→ **Instructions for the task**
Could you copy, exactly as written, every line from the first line of the records through the one containing "According to r2SCAN, Re2OsC"?

==== The records ====

First-principles data

According to HSE06, BaY2PdO5 (space group P4/mbm) has a calculated minimum direct energy gap of 4.05 eV.
According to r²SCAN+U, Co2(AsO4)Cl (space group I41/amd, #141) has a maximal altermagnetic spin-splitting energy of 0.24 eV, an average altermagnetic spin splitting of 0.052 eV and a stabilization energy of the best altermagnetic state over the best non-altermagnetic state of 2.2 meV per magnetic atom.
According to r2SCAN, Re2OsC (space group P-3m1) has a modulus of elasticity in shear of 245 GPa and a Young's modulus E of 613 GPa.
At the HSE06 with spin-orbit coupling level, antimony sulphoiodide (space group Pnma, #62) shows a calculated band gap of 2.09 eV. When it is measured, the optical gap is 1.95 eV (paraelectric, 300 K, optical absorption edge).
At the r²SCAN+U level, gamma-sodium ferrite shows a magnetic moment per atom of 0.00 Bohr magnetons per atom. In the lab, NaFeO2 (R-3m) shows a saturation moment per atom of 1.25 μB (in a saturating field, pulsed-field magnetization to 25 T).
According to r2SCAN, LaWRu4Ge3 (space group P4/mmm, #123) has a crystal density of 10.40 g/cm³, a cohesive energy (E_coh) of 5.86 eV/atom and a density of states at the Fermi level of 0.355 per eV per atom.
At the r2SCAN level, Fe2GeN3 (space group C2221, #20) shows a calculated band gap of 0.28 eV.
According to r²SCAN+rVV10, caesium nitrite (space group P3121, #152) has a formation energy per atom of -1.05 eV/atom. Experiment gives CsNO2 (cubic, Pm-3m) a formation enthalpy of -369.4 kJ/mol, or -0.9571 eV/atom (298 K).
At the r²SCAN+U+rVV10 level, Ca2Co3O8 (space group P-1, #2) shows a formation energy per atom of -1.73 eV/atom.
At the HSE06 level, PdGa2S4 (space group I4/m, #87) shows a calculated band gap of 2.87 eV.
According to r2SCAN, Mg6MnO8 (space group Fm-3m, #225) has a calculated band gap of 3.45 eV.
At the r2SCAN level, Ta2Co5Ir (space group P4/mmm, #123) shows a largest atom-resolved magnetic moment of 1.39 Bohr magnetons, a magnetization of 0.43 T, a Fermi-level spin polarization magnitude of 79 % and a magnetic energy difference ΔE = E_other − EFM (lowest-energy other order) of 11 meV per magnetic atom.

First-principles data

optB88-vdW gives trigonal HfMoCN (P3m1) (+2.25% shear strain between [11-20] and [0001]) a mean density of states in a window of roughly ±0.2 eV centred on EF of 0.370 states/eV per atom and an average Fermi velocity of 3.813 10⁵ m/s.

LDA gives cubic La3Al (Pm-3m) (on the lattice of La3In) a mean density of states in a window of roughly ±0.2 eV centred on EF of 1.257 states/eV per atom, an average Fermi velocity of 3.529 10⁵ m/s, a G_VRH of 20.20 GPa, an E_VRH of 51.63 GPa, a stiffness matrix element C11 of 58.68 GPa and a stiffness matrix element C12 of 28.75 GPa.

Within MACE-MPA-0 (machine-learned potential), Ge substituting for Si in KAlSiO4 [P31c] (1 in 6) is found to have a substitution energy of 3.68 eV.

Within DFT (PBEsol), Zr at the Ta position (ZrTa) in orthorhombic ordered Ta0.5Nb0.5P [Imm2, No. 44] (substituted fraction x = 1/9) is found to have a substitution energy of -0.42 eV.

Fe at the Mn position (FeMn) in tetragonal MnZnS2 [P4/mmm, No. 123] (substituted fraction x = 1/8) was studied in DFT-LDA, where its substitution energy equals 0.48 eV.

Substitutional P (PC) in diamond (carbon) (substituted fraction x = 1/32) was studied in WC (remark: doubtful: it includes the strain energy of another functional's geometry), where its substitution energy equals 6.09 eV.

Br at the Se position (BrSe) (site 4 of 7) in monoclinic ordered HfSe1.75Te0.25 [Pm, No. 6] (substituted fraction x = 1/14) was studied in DFT (PBE) (remark: doubtful: it includes the strain energy of another functional's geometry), where its substitution energy equals 0.06 eV.

Within DFT (PBE), Br at the Se position (BrSe) (next to 4 Zn) in orthorhombic ordered Cd0.25Zn0.75Se [Pmm2, No. 25] (biaxial ε_∥ = +1.2% in (100) ({110} in cubic indices), 1/16 substitution) (remark: doubtful) is found to have a substitution energy of 0.94 eV.

Bi at the Si position (BiSi) in edgarbaileyite (Hg6Si2O7) (substituted fraction x = 1/4) was studied in DFT (PBEsol) (remark: doubtful), where its substitution energy equals 7.14 eV.

Within DFT (PBE), Pb at the Li position (PbLi) (site 1 of 2) in rhombohedral Li2NbBiO6 [R3, No. 146] (substituted fraction x = 1/14) (remark: doubtful: it includes the strain energy of another functional's geometry) is found to have a substitution energy of 0.88 eV.

Pb at the Sr position (PbSr) in cubic strontium titanate [Pm-3m, No. 221] (substituted fraction x = 1/7) was studied in SevenNet-0 (machine-learned potential), where its substitution energy equals 4.25 eV.

Within DFT (PBE), Sb at the Si position (SbSi) (site 2 of 4) in monoclinic Zr4RuPt3Si4 [Pm, No. 6] (substituted fraction x = 1/8) is found to have a substitution energy of 1.35 eV.

As at the S position (AsS) (site 1 of 4) in hexagonal TaMo3S8 [P-6m2, No. 187] (substituted fraction x = 1/24) was studied in rev-vdW-DF2 (remark: doubtful: it includes the strain energy of another functional's geometry), where its substitution energy equals 2.57 eV.

Within DFT (PBE), As at the Si position (AsSi) in cubic strontium disilicide [P4132, No. 213] (substituted fraction x = 1/16) is found to have a substitution energy of -0.15 eV.

Sn at the Ga position (SnGa) in trigonal ordered CuIn0.5Ga0.5O2 [P-3m1, No. 164] (substituted fraction x = 1/4) was studied in DFT (PBE), where its substitution energy equals 1.10 eV.

Sn at the Ga position (SnGa) in tetragonal ordered In0.75Ga0.25P0.5As0.5 [P-4m2, No. 115] (substituted fraction x = 1/4) was studied in MACE-MPA-0 (machine-learned potential), where its substitution energy equals 0.87 eV.

Within r2SCAN meta-GGA, Sn at the Ge position (SnGe) (site 2 of 3) in monoclinic ordered Si2.5Ge1.5C [Cm, No. 8] (substituted fraction x = 1/9) is found to have a substitution energy of 1.38 eV.

Within vdW-DF2, Ti at the Hf position (TiHf) in trigonal hafnium ditelluride [P-3m1, No. 164] (substituted fraction x = 1/9) (remark: doubtful: it includes the strain energy of another functional's geometry) is found to have a substitution energy of 0.59 eV.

Computed values

zinc telluride (space group #216), fluorine interstitial defect | hybrid DFT (HSE06) | minimum F–Zn interatomic distance in charge state +1: 2.01 Å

Cd(ClO₄)₂ in P3̄m1, #164 by HSE06 -> calculated energy gap 5.35 eV
LuMgHf₂N₄ in Imma, #74 by r²SCAN -> formation enthalpy -1.84 eV per atom
Zr5Si3O in P63/mcm by r²SCAN -> volumetric mass density 6.11 g/cm3, ΔE vs. competing phases 7 meV/atom, DOS at EF 0.45 per eV per atom
CsK₃O in P3̄m1, #164 by r²SCAN -> formation enthalpy -0.65 eV per atom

First-principles data

Ru3Co2Rh3 [Pmm2, No. 25] | BEEF-vdW (remark: doubtful: it includes the strain energy of another functional's geometry) | mixing enthalpy with respect to Pmm2 Ru3Rh5 and Pmm2 Ru3Co5: 23.95 meV per atom
Ru3Co3Rh2 [Pmm2] | BEEF-vdW (remark: doubtful: it includes the strain energy of another functional's geometry) | mixing enthalpy with respect to Pmm2 Ru3Rh5 and Pmm2 Ru3Co5: 7.895 meV per atom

Simulation summary

ordered Co3Al2.5Ga1.5 (space group Pm), Pm site ordering, fraction of unlike pairs = 42%; PBEsol; heat of formation -0.43 eV/atom
cubic CsPbBr3; r²SCAN (remark: doubtful: it includes the strain energy of another functional's geometry); heat of formation -1.61 eV/atom
LaPtGa2 (space group Cmmm); HSE06 (remark: doubtful: it includes the strain energy of another functional's geometry); heat of formation -1.03 eV/atom
Ba2ZnSeO6 (space group Fm-3m); r²SCAN; heat of formation -1.98 eV/atom
Pb3Hg2S4Te (space group Imm2); r²SCAN; heat of formation -0.29 eV/atom
SrCu3 (space group R-3m); r²SCAN; heat of formation -0.06 eV/atom
InGa4PAs4 (space group R3m); PET-OMAD-S (machine-learned potential); heat of formation -0.28 eV/atom
Lu2SiSe (space group R-3m); PET-OMat-S (machine-learned potential); heat of formation -1.22 eV/atom
Ti6VAl5 (space group P2/m); r²SCAN; heat of formation -0.36 eV/atom
HfTi3C2N2 (space group R-3m); PET-OMat-S (machine-learned potential); heat of formation -1.34 eV/atom
Pb3Hg5S8 (space group P3m1); r²SCAN (remark: doubtful); heat of formation -0.28 eV/atom
NbCrMo6 (space group P4/mmm); PET-OMat-S (machine-learned potential); heat of formation 0.01 eV/atom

Computed values

When a Ga atom (neighbours O at 1.89, 1.90, 1.98 and 2.08 Å; H at 1.69 Å; nearest metal Ga at 3.09 Å; 1.69 Å from the defect) at an O vacancy holding two H (charge +2; as one H on metal and a hydroxyl; the missing O was bonded to 1 In and 2 Ga; nearest metals Ga at 1.9 Å, Ga at 2.1 Å, In at 2.3 Å, Zn at 2.9 Å and Zn at 3.1 Å) in InGaZnO<sub>4</sub> with an amorphous structure is calculated with HSE06 on r2SCAN geometries (remark: such values missed their lab check; a learned potential made the glass; includes a lasting rearrangement of the glass), the nuclear quadrupole coupling constant C_Q of ⁷¹Ga is 23.7 MHz and the quadrupolar asymmetry parameter η<sub>Q</sub> is 0.54.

====

→ **Completed task**
First-principles data

According to HSE06, BaY2PdO5 (space group P4/mbm) has a calculated minimum direct energy gap of 4.05 eV.
According to r²SCAN+U, Co2(AsO4)Cl (space group I41/amd, #141) has a maximal altermagnetic spin-splitting energy of 0.24 eV, an average altermagnetic spin splitting of 0.052 eV and a stabilization energy of the best altermagnetic state over the best non-altermagnetic state of 2.2 meV per magnetic atom.
According to r2SCAN, Re2OsC (space group P-3m1) has a modulus of elasticity in shear of 245 GPa and a Young's modulus E of 613 GPa.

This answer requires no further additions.